Thursday, 13 March 2008

A Green Budget. NOT.

Well that was a damp squib for anyone hoping for a green budget. Here are the headlines:
  • A change from air passenger duty to a tax on planes but no curb on airport expansion which will guarantee that we can't meet our CO2 reduction targets.
  • £26m to help homes become greener - that's about a pound per UK household!
  • A law to make supermarkets charge for plastic bags by 2009 if they don't do it themselves - just as communities all over the country are introducing voluntary bans.
  • £950 on the price of a new gas guzzler but no curb on roads expansion and a delay on increasing fuel duty.
  • New non-domestic buildings to be zero carbon by 2019 when the more progressive councils, like Lib Dem Milton Keynes, have already brought in carbon neutrality for new buildings.
Did I say headlines? I'm sorry - that's your lot - there's nothing else.

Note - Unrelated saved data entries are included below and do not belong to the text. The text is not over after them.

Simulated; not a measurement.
{"formula": "Li2PbMg3O6", "space_group": "C2/m", "property": "Bader charges", "method": {"name": "r²SCAN, with Bader's analysis of the density", "program": "our DFT code", "known_error": "In our tests on over 100 crystals, our DFT code's and VASP's mean charges of an element differed by 0.01 e in the median, and by about 0.3 e at most, in perchlorates, where our DFT code's match a calculation with all the electrons."}, "notes": ["A Bader charge is not an oxidation state: in a salt it's usually smaller, and in an alloy it also counts how the atoms share the space.", "Our own script averages the atoms' charges, and gives any maximum of the density on a bond between two like atoms of a non-metal or metalloid to those atoms.", "The values leave out spin–orbit coupling.", "The remaining notes are on the crystal's structure and ground state.", "The gap in r²SCAN is typically 20 to 30% too narrow, by our tests."], "values": {"mean_charges_e": {"Li": 0.9, "Pb": 2.07, "Mg": 1.75, "O": -1.52}, "mean_basin_volumes_Å3": {"Li": 3.1, "Pb": 13.1, "Mg": 4.5, "O": 14.4}}, "structure": {"cell": {"a": 5.248, "b": 9.088, "c": 5.288, "beta": 109.15}, "sites": [["Li", "4g", 0, 0.3354, 0], ["Pb", "2a", 0, 0, 0], ["Mg", "2d", 0, 0.5, 0.5], ["Mg", "4h", 0, 0.172, 0.5], ["O", "4i", 0.2401, 0, 0.7382], ["O", "8j", 0.2465, 0.3359, 0.7329]], "relaxed_in": "r²SCAN", "starting_structure": "a calculated one from the Alexandria database"}, "ground_state": {"method": "r²SCAN", "program": "our DFT code", "energy_above_hull_meV_per_atom": 8, "magnetic_order": "none"}, "run_times": {"this_property": ["Our DFT code, r²SCAN single point with Bader charges (12 atoms, 288 k-points): 26 s on 4 vCPUs (Intel Xeon)."]}}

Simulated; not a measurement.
{"formula": "Cs3TlMn2I8", "space_group": "P-3m1", "property": "magnetic ground state among collinear orders", "method": {"name": "r²SCAN+U+rVV10 (U = 1.7 eV on Mn)", "program": "dft", "known_error": "On oxides and halides with a U in our tests, it told rightly whether a magnet has a net moment or is an antiferromagnet in 158 of 184, missed measured ordered moments by 0.3 μB on average, and gave an order to 10 of 11 that really have none. Its competing phases and elements may have used any of our builds. Put on one zero, their energies agreed within 0.13 meV per atom in nine of ten, but about one magnetic run in fifty ended in another state."}, "notes": ["The moments are spins alone, and a site's is that within a sphere whose radius is about 0.4 of its atom's shortest bond.", "The values with spin–orbit coupling rest on a further run, with no atom moved and the spins started along c. All the others leave it out.", "In our tests on five chlorides and bromides, the gap in r²SCAN with a U was up to 1.5 eV too narrow.", "With spin–orbit coupling a gap in r²SCAN+U+rVV10 is usually too narrow, so it needn't be nearer the real one than the gap without."], "caution": "Some of these results are doubtful; see the notes after them.", "values": {"magnetic_order": "antiferromagnetic", "kind_of_order_is_decided_in_this_method": true, "net_moment_μB_per_formula_unit": 0.0, "site_moments_μB": {"Mn": [4.46, -4.46]}, "with_spin_orbit": {"sizes_of_spin_moments_μB": {"Mn": 4.46}}, "without_it_on_the_same_k_points": {"sizes_of_spin_moments_μB": {"Mn": 4.46}}, "list_of_orders": [{"order": "spins opposed in 2/3 of the Mn–Mn pairs at 6.31 Å and 1/3 at 8.40 Å", "energy_meV_per_magnetic_atom": -1.5}, {"order": "spins opposed in 1/3 of the Mn–Mn pairs at 6.31 Å and 1/3 at 8.40 Å", "energy_meV_per_magnetic_atom": -1.4}, {"order": "the ground state's order (spins opposed in all of the Mn–Mn pairs at 6.31 Å and all at 8.40 Å)", "energy_meV_per_magnetic_atom": -1.3}, {"order": "spins opposed in none of the Mn–Mn pairs at 6.31 Å and all at 8.40 Å", "energy_meV_per_magnetic_atom": -1.2}, {"order": "parallel spins", "energy_meV_per_magnetic_atom": 0}]}, "structure": {"cell": {"a": 8.48, "c": 10.808}, "sites": [["Cs", "1a", 0, 0, 0], ["Cs", "2d", "1/3", "2/3", 0.4], ["Tl", "1b", 0, 0, 0.5], ["Mn", "2d", "1/3", "2/3", 0.8158], ["I", "2d", "1/3", "2/3", 0.0599], ["I", "6i", 0.1674, 0.8326, 0.7049]], "relaxed_in": "r²SCAN+U+rVV10 (U = 1.7 eV on Mn)", "starting_structure": "a calculated one from the Alexandria database"}, "ground_state": {"method": "r²SCAN+U+rVV10", "program": "dft", "energy_above_hull_meV_per_atom": 65}, "notes_on_the_results": {"notes": ["By their coarse meshes of k-points, the list's energies can be several meV off.", "Spins are opposed in all of the Mn–Mn pairs at 6.31 Å and in all at 8.40 Å. The spins form alternating (001) layers, 4.0 to 6.8 Å apart. With its spins parallel, the net moment is 10.00 μB per formula unit, which counts the spin outside the spheres too.", "This is the lowest state found from eight collinear starts. The list's distances and energies, per Mn, are from rougher runs with fewer k-points, on the structure relaxed from parallel spins. With the full k-points, and relaxed only where that promised a gain, this state lies 1.2 meV per Mn below parallel spins. Relaxing this order promised next to no gain, so its structure is the one to which the parallel start relaxed. The order that is lowest in the list has no final run to set against this one, so the pattern of the opposed spins is in doubt. The list leaves out further states, from −1.1 up."]}}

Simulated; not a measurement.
{"formula": "Hf2TiPt", "space_group": "P4/mmm", "property": "electric field gradients and quadrupole couplings", "method": {"name": "r²SCAN", "program": "our DFT code", "known_error": "In our tests on 74 crystals, none a known magnet or with a U, 83 quadrupole couplings lay typically 10% from the measured ones, but small ones can be far off, and in four salts with nearly degenerate d orbitals Fe's Mössbauer splittings were mostly 1.6 to 3 times too large."}, "notes": ["The gradients are for atoms at rest. Vzz is the tensor's principal value of largest size. A coupling is the size of eQVzz/h, for the isotope's tabulated quadrupole moment Q (Stone, IAEA, INDC(NDS)-0833, 2021). The gradients are calculated with harder PAW data than usual, which can change the gradients at elements other than Pt by about a tenth.", "Spin–orbit coupling is left out, which can move the gradients at and beside Hf and Pt. In our tests it moved some heavy elements' by next to nothing, and Bi's in Bi₂Se₃ by over half.", "The gradient at Pt is what is left of large parts that cancel. In our repeats of gradients over 0.3 × 10²¹ V/m² that passed our other checks, our DFT code's and VASP's sizes differed by over a quarter at 3 of 36 sites of Pd and 12 of 55 of Pt.", "The gradients are those of the magnetic state, whose order, uneven filling of the orbitals or slight distortion can give a site a gradient or an asymmetry that the structure's symmetry forbids. Where it makes a site's atoms differ, the largest is given. An NQR line leaves out the hyperfine field of that order, which would split it.", "The remaining notes are on the crystal's structure and ground state.", "r²SCAN can give a metal moments that are too large, or that the real one lacks, and can choose the wrong order."], "caution": "Some of these results are doubtful; see the notes after them.", "structure": {"cell": {"a": 3.381, "c": 6.603}, "sites": [["Hf", "2g", 0, 0, 0.2572], ["Ti", "1c", 0.5, 0.5, 0], ["Pt", "1d", 0.5, 0.5, 0.5]], "relaxed_in": "r²SCAN", "starting_structure": "a calculated one from the Alexandria database"}, "values": {"sites": {"Hf": {"Vzz_1e21_V_per_m2": 1.57, "asymmetry": 0.0, "isotope": "177Hf", "quadrupole_coupling_size_MHz": 128, "highest_NQR_line_MHz": 27.4}, "Ti": {"Vzz_1e21_V_per_m2": 4.41, "asymmetry": 0.0, "isotope": "49Ti", "quadrupole_coupling_size_MHz": 26.3, "highest_NQR_line_MHz": 5.64}}}, "ground_state": {"method": "r²SCAN", "program": "our DFT code", "energy_above_hull_meV_per_atom": 78, "magnetic_order": "antiferromagnetic"}, "notes_on_the_results": {"notes": ["By Löwdin's projections, Pt's d orbitals hold 8.90 electrons, and dxy + dx²−y² − (dxz + dyz)/2 − dz² is +0.06, with z along the axis of Vzz. These counts move charge from anions to cations, so they compare only between sites with like neighbours, and to about 0.03 electron. A positive imbalance makes Vzz more positive, but uneven p orbitals, which aren't counted, often outweigh it.", "At Hf and Ti, a coarser mesh of k-points may change the gradient by up to a quarter, or by 0.04 × 10²¹ V/m² where it is small."]}, "run_times": {"this_property": ["Our DFT code, r²SCAN single point with electric field gradients, 2 runs (8 atoms, spin-polarised, 800 eV cutoff): 2.1 min (1,210 k-points) and 3.8 min (2,592 k-points) on 16 vCPUs (Intel Xeon).", "Our DFT code, r²SCAN single point (8 atoms, 1,568 k-points, spin-polarised): 78 s on 16 vCPUs (Intel Xeon).", "Together these used 1.9 vCPU-hours."]}}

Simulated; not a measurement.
{"formula": "Ga2Al3", "space_group": "R-3m", "property": "plasma frequency and Fermi velocity", "method": {"name": "r²SCAN", "program": "The DFT code and BoltzTraP2 26.3.1", "known_error": "In our tests on 28 metals, its plasma frequencies missed the measured ones by 13% in the median and were mostly too high, most of all in the magnets Fe and FeSn, at 1.7 and 2.6 times the measured."}, "notes": ["BoltzTraP2 interpolated the bands from 1938 irreducible k-points. The sums over the Fermi surface are at 300 K, without spin–orbit coupling. The plasma frequency is Drude's, unscreened. All electrons are taken to have one mean free path λ, which isn't calculated. Correlations that make electrons heavier are left out."], "structure": {"cell": {"a": 2.865, "c": 34.611}, "sites": [["Ga", "6c", 0, 0, 0.4002], ["Al", "3a", 0, 0, 0], ["Al", "6c", 0, 0, 0.1996]], "relaxed_in": "r²SCAN", "starting_structure": "a calculated one from the Alexandria database"}, "values": {"plasma_frequency_eV": 11.66, "rms_fermi_velocity_1e5_m_per_s": 15.0, "resistivity_times_mean_free_path_1e-16_ohm_m2": 5.72, "lowest_plasma_frequency_eV": 11.5, "highest_plasma_frequency_eV": 11.97, "resistivity_times_mean_free_path_along_best_axis_1e-16_ohm_m2": 5.61, "resistivity_times_mean_free_path_along_worst_axis_1e-16_ohm_m2": 5.78}, "ground_state": {"method": "r²SCAN", "program": "dft", "energy_above_hull_meV_per_atom": 73, "magnetic_order": "none"}, "notes_on_the_results": {"notes": ["The plasma frequency is 11.50 eV in the ab plane and 11.97 along c, with a root mean square of 11.66. On their own k-mesh, these sums have 0.38 states per eV and atom at the Fermi level.", "The resistivity times λ is 5.78 × 10⁻¹⁶ Ω m² in the ab plane and 5.61 along c, with a harmonic mean of 5.72."]}, "run_times": {"this_property": ["r²SCAN single point with band energies, 5 runs (5 atoms, 675 k-points): from 8 s (bands at 111 k-points) to 14 s (bands at 320 k-points) on 4 vCPUs (AMD EPYC), summing to 59 s.", "r²SCAN single point with band energies, 2 runs (5 atoms, 675 k-points): 6 s (bands at 765 k-points) and 10 s (bands at 1,938 k-points) on 16 vCPUs (AMD EPYC).", "BoltzTraP2, band interpolation and Boltzmann transport, 4 runs (5 atoms): from 9 s (6 bands, 111 irreducible k-points) to 51 s (7 bands, 1,938 irreducible k-points) on 4 vCPUs (AMD EPYC), summing to 85 s.", "Together these used 14 vCPU-minutes."]}}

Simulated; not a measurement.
{"formula": "Fe7Ni", "space_group": "Im-3m", "property": "pair of antisites", "of": {"defect": "Fe and Ni on each other's sites", "charge": 0}, "method": {"name": "r²SCAN supercell, relaxed in a fixed cell", "program": "dft", "known_error": "It wasn't checked against measurement; in our tests larger cells changed it by up to 0.52 eV, and may change it by more where the two atoms aren't neighbours or leave their sites."}, "notes": ["Two nearby atoms of unlike elements, from among Fe and Ni, were exchanged in a ferromagnetic supercell of 64 atoms that repeats every 9.9 Å, and all atoms were relaxed in the fixed cell.", "An element's sites are numbered in the order in which the structure lists them.", "The remaining notes are on the crystal's structure and ground state.", "r²SCAN puts the magnetic metals Cr, Fe and Co too low in energy beside many of their compounds, so one that has been made can seem unstable, most of all where that element is among its competing phases.", "r²SCAN can give a metal moments that are too large, or that the real one lacks, and can choose the wrong order."], "caution": "Some of these results are doubtful; see the notes after them.", "values": {"energy_to_exchange_two_nearby_atoms_eV": 0.02}, "structure": {"cell": {"a": 5.706}, "sites": [["Fe", "6b", 0, 0.5, 0.5], ["Fe", "8c", 0.25, 0.25, 0.25], ["Ni", "2a", 0, 0, 0]], "relaxed_in": "r²SCAN", "starting_structure": "a calculated one from the Open Quantum Materials Database"}, "ground_state": {"method": "r²SCAN", "program": "dft", "energy_above_hull_meV_per_atom": 2, "magnetic_order": "ferromagnetic"}, "notes_on_the_results": {"notes": ["Those differ slightly, which adds to the error of any difference between the runs, and can by itself fail a check.", "The cheapest pair is Fe1–Ni (2.85 Å), whose exchange takes 0.02 eV.", "The mean distance to the atoms that were nearest to each site goes from 2.47 to 2.47 Å with Ni on Fe1's site (8 Fe) and from 2.47 to 2.47 Å with Fe on Ni's site (8 Fe).", "The exchanged atoms' moments: Ni +1.1 μB, against +1.1 on its own site; Fe +2.7 μB, against +2.7 on its own site. Each is counted in a sphere whose size follows the atom's shortest bond, so part of a change can come from that.", "A learned potential (PET-OMat) gave DFT its first guesses, and found no other low minimum by pushing the atoms around this pair, leaving aside any in which it goes back. Also relaxed: Fe2–Ni (2.47 Å), 0.09 eV higher."]}, "run_times": {"this_property": ["The learned potential PET-OMat, relaxations of a supercell with an antisite pair (64 atoms, 2 defect positions): 21 s on 16 vCPUs (AMD EPYC).", "r²SCAN relaxation in a fixed cell (64 atoms, 3×3×3 k-mesh, spin-polarised, 4 steps): 7 s on one H100 GPU.", "r²SCAN relaxation in a fixed cell (64 atoms, 3×3×3 k-mesh, spin-polarised, 4 steps): 4.2 min on 4 vCPUs (Intel Xeon 6975P-C).", "r²SCAN relaxation in a fixed cell (64 atoms, 3×3×3 k-mesh, spin-polarised, 3 steps): 67 s on 16 vCPUs (AMD EPYC).", "r²SCAN single point, 5 runs (spin-polarised): from 5 s (8 atoms, 6×6×6 k-mesh) to 6.8 min (64 atoms, 3×3×3 k-mesh) on 4 vCPUs (Intel Xeon), summing to 14 min.", "r²SCAN single point (64 atoms, 6×6×6 k-mesh, spin-polarised): 7.4 min on 16 vCPUs (Intel Xeon).", "r²SCAN single point (64 atoms, 6×6×6 k-mesh, spin-polarised): 11 s on one H100 GPU.", "r²SCAN single point (64 atoms, 3×3×3 k-mesh, spin-polarised): 29 min on 32 vCPUs (Intel Xeon).", "Together these used 19 vCPU-hours and 18 s of an H100.", "Its runs, timed or not, include those on the perfect crystal."]}}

And set against that there's no feed-in tariff to encourage individuals and businesses to supply electricity to the grid which is what has kickstarted the renewables industry across Europe, there's no comprehensive plan for making our homes more energy efficient, there's no investment in railways, no new money for wave technology.

It's pathetic. And, as The Guardian pointed out today, it actually amounts to "a cowardly cut in green taxes of some £550m."